As with most places in the financial district, it is fairly desolate after work hours and dead at weekends, but with plenty of bankers looking to entertain clients in this area, you can see why the group decided to expand here. Their ambition for Houndsditch to become the new Shoreditch may, however, be pushing it. (It will never be hip in the same way.)


Zebrano spans two levels, with the compact restaurant on street level, while down below in the basement is a vast bar and nightclub accessed by a long flight of steps. The interior design is dark and industrial with coloured mood lighting attempting to bring life to raw concrete.

There is a chef’s table for eight people, which sees seven-course tasting menus paired with Taittinger champagne, and a private dining room for ten guests.

When I ate there one evening, it was blowing a gale outside and the door to the restaurant kept slamming with a loud bang. It wasn’t very relaxing. You can also eat small plates downstairs but the music will likely be loud.
_ _ _
ACTION ITEM — Using the restaurant review, decide whether each of the following statements agrees with it. Reply yes or no for each, and quote the exact words that settle the matter. (a) The restaurant is located in the basement. (b) The chef's table accommodates eight people. (c) The private dining room is for twelve guests.

DATA EXTRACT —
_ _ _
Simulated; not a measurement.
{"formula": "BaPt(CN)4·4H2O", "space_group": "C2/c", "property": "electric field gradients and quadrupole couplings", "method": {"name": "r²SCAN+rVV10", "program": "dft", "known_error": "In our tests on 74 crystals, 83 quadrupole couplings of various elements lay typically 10% from the measured ones, and within 25% four times in five, though small ones can be far off."}, "notes": ["The gradients are for atoms at rest. Vzz is the tensor's principal value of largest size. A coupling is the size of eQVzz/h, for the isotope's tabulated quadrupole moment Q (Stone, IAEA, INDC(NDS)-0833, 2021). A site's number counts its element's sites in the structure's order.", "Spin–orbit coupling is left out, which can move the gradients at and beside Pt. In our tests it moved some heavy elements' by next to nothing, and Bi's in Bi₂Se₃ by over half.", "Our tests had no ²H, and no ¹⁴N in a molecule. Where water or a CH₃, NH₃ or NH₄ group turns, a measured coupling is an average, and can be far smaller.", "The remaining notes are on the crystal's structure and ground state.", "In our tests on compounds of Rh, Ir, Pd, Pt or Au with oxygen or a halogen, the gap in r²SCAN+rVV10 was typically 30 to 50% narrower than HSE06's, which may itself be too wide.", "With spin–orbit coupling a gap in r²SCAN+rVV10 is usually too narrow, so it needn't be nearer the real one than the gap without."], "caution": "Some of these results are doubtful; see the notes after them.", "values": {"sites": {"Ba": {"Vzz_1e21_V_per_m2": 2.64, "asymmetry": 0.81, "isotope": "137Ba", "quadrupole_coupling_size_MHz": 15.1, "highest_NQR_line_MHz": 8.33}, "Pt": {"Vzz_1e21_V_per_m2": null}, "C1": {"Vzz_1e21_V_per_m2": -5.81, "asymmetry": 0.01}, "C2": {"Vzz_1e21_V_per_m2": -5.4, "asymmetry": 0.06}, "O1": {"Vzz_1e21_V_per_m2": -13.5, "asymmetry": 0.82, "isotope": "17O", "quadrupole_coupling_size_MHz": 8.34, "highest_NQR_line_MHz": 2.27}, "O2": {"Vzz_1e21_V_per_m2": -14.0, "asymmetry": 0.78, "isotope": "17O", "quadrupole_coupling_size_MHz": 8.65, "highest_NQR_line_MHz": 2.37}, "N1": {"Vzz_1e21_V_per_m2": -7.03, "asymmetry": 0.04, "Vzz_axis": "towards a neighbouring C", "isotope": "14N", "quadrupole_coupling_size_MHz": 3.47, "highest_NQR_line_MHz": 2.64}, "N2": {"Vzz_1e21_V_per_m2": -7.29, "asymmetry": 0.05, "Vzz_axis": "towards a neighbouring C", "isotope": "14N", "quadrupole_coupling_size_MHz": 3.6, "highest_NQR_line_MHz": 2.75}, "H1": {"Vzz_1e21_V_per_m2": 3.23, "asymmetry": 0.12, "isotope": "2H", "quadrupole_coupling_size_MHz": 0.223, "highest_NQR_line_MHz": 0.174}, "H2": {"Vzz_1e21_V_per_m2": 3.81, "asymmetry": 0.12, "isotope": "2H", "quadrupole_coupling_size_MHz": 0.263, "highest_NQR_line_MHz": 0.205}, "H3": {"Vzz_1e21_V_per_m2": 3.99, "asymmetry": 0.11, "isotope": "2H", "quadrupole_coupling_size_MHz": 0.275, "highest_NQR_line_MHz": 0.214}, "H4": {"Vzz_1e21_V_per_m2": 3.93, "asymmetry": 0.1, "isotope": "2H", "quadrupole_coupling_size_MHz": 0.272, "highest_NQR_line_MHz": 0.211}}}, "structure": {"cell": {"a": 12.199, "b": 13.808, "c": 6.329, "beta": 108.53}, "sites": [["Ba", "4e", 0, 0.3671, 0.25], ["Pt", "4a", 0, 0, 0], ["C", "8f", 0.0693, 0.1306, 0.0433], ["C", "8f", 0.1543, 0.0623, 0.5819], ["O", "8f", 0.097, 0.4531, 0.9442], ["O", "8f", 0.1383, 0.3107, 0.6825], ["N", "8f", 0.1066, 0.209, 0.0684], ["N", "8f", 0.2438, 0.1005, 0.6273], ["H", "8f", 0.1128, 0.406, 0.8405], ["H", "8f", 0.1256, 0.2605, 0.7803], ["H", "8f", 0.1716, 0.46, 0.0588], ["H", "8f", 0.2208, 0.3069, 0.7047]], "relaxed_in": "r²SCAN+rVV10", "starting_structure": "a calculated one from the Open Quantum Materials Database"}, "ground_state": {"method": "r²SCAN+rVV10", "program": "dft", "energy_above_hull_meV_per_atom": 151, "magnetic_order": "none"}, "notes_on_the_results": {"notes": ["In 10²¹ V/m², Vzz comes out as +49.2 (asymmetry 0.04) at Pt. That isn't given as a value, since it's what is left of large parts that cancel, on which our codes have disagreed.", "By Löwdin's projections, N1's p orbital along the axis of Vzz holds 1.45 electrons, and the two across it 1.19 each on average; N2's p orbital along the axis of Vzz holds 1.46 electrons, and the two across it 1.18 each on average. These counts move charge from anions to cations, so they compare only between sites with like neighbours, and to about 0.03 electron. In our tests such counts followed large changes of a gradient, but not always those of about 10%.", "Where the asymmetry is near 1, Vzz's sign and axis say little."]}, "run_times": {"this_property": ["r²SCAN+rVV10 single point with electric field gradients (44 atoms, 80 k-points): 18 s on 16 vCPUs (AMD EPYC).", "r²SCAN+rVV10 single point (44 atoms, 80 k-points): 26 s on 16 vCPUs (AMD EPYC).", "Together these used 12 vCPU-minutes."]}}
_ _ _
EXERCISE RESPONSE — (a) No: "the compact restaurant on street level". (b) Yes: "There is a chef’s table for eight people". (c) No: "a private dining room for ten guests".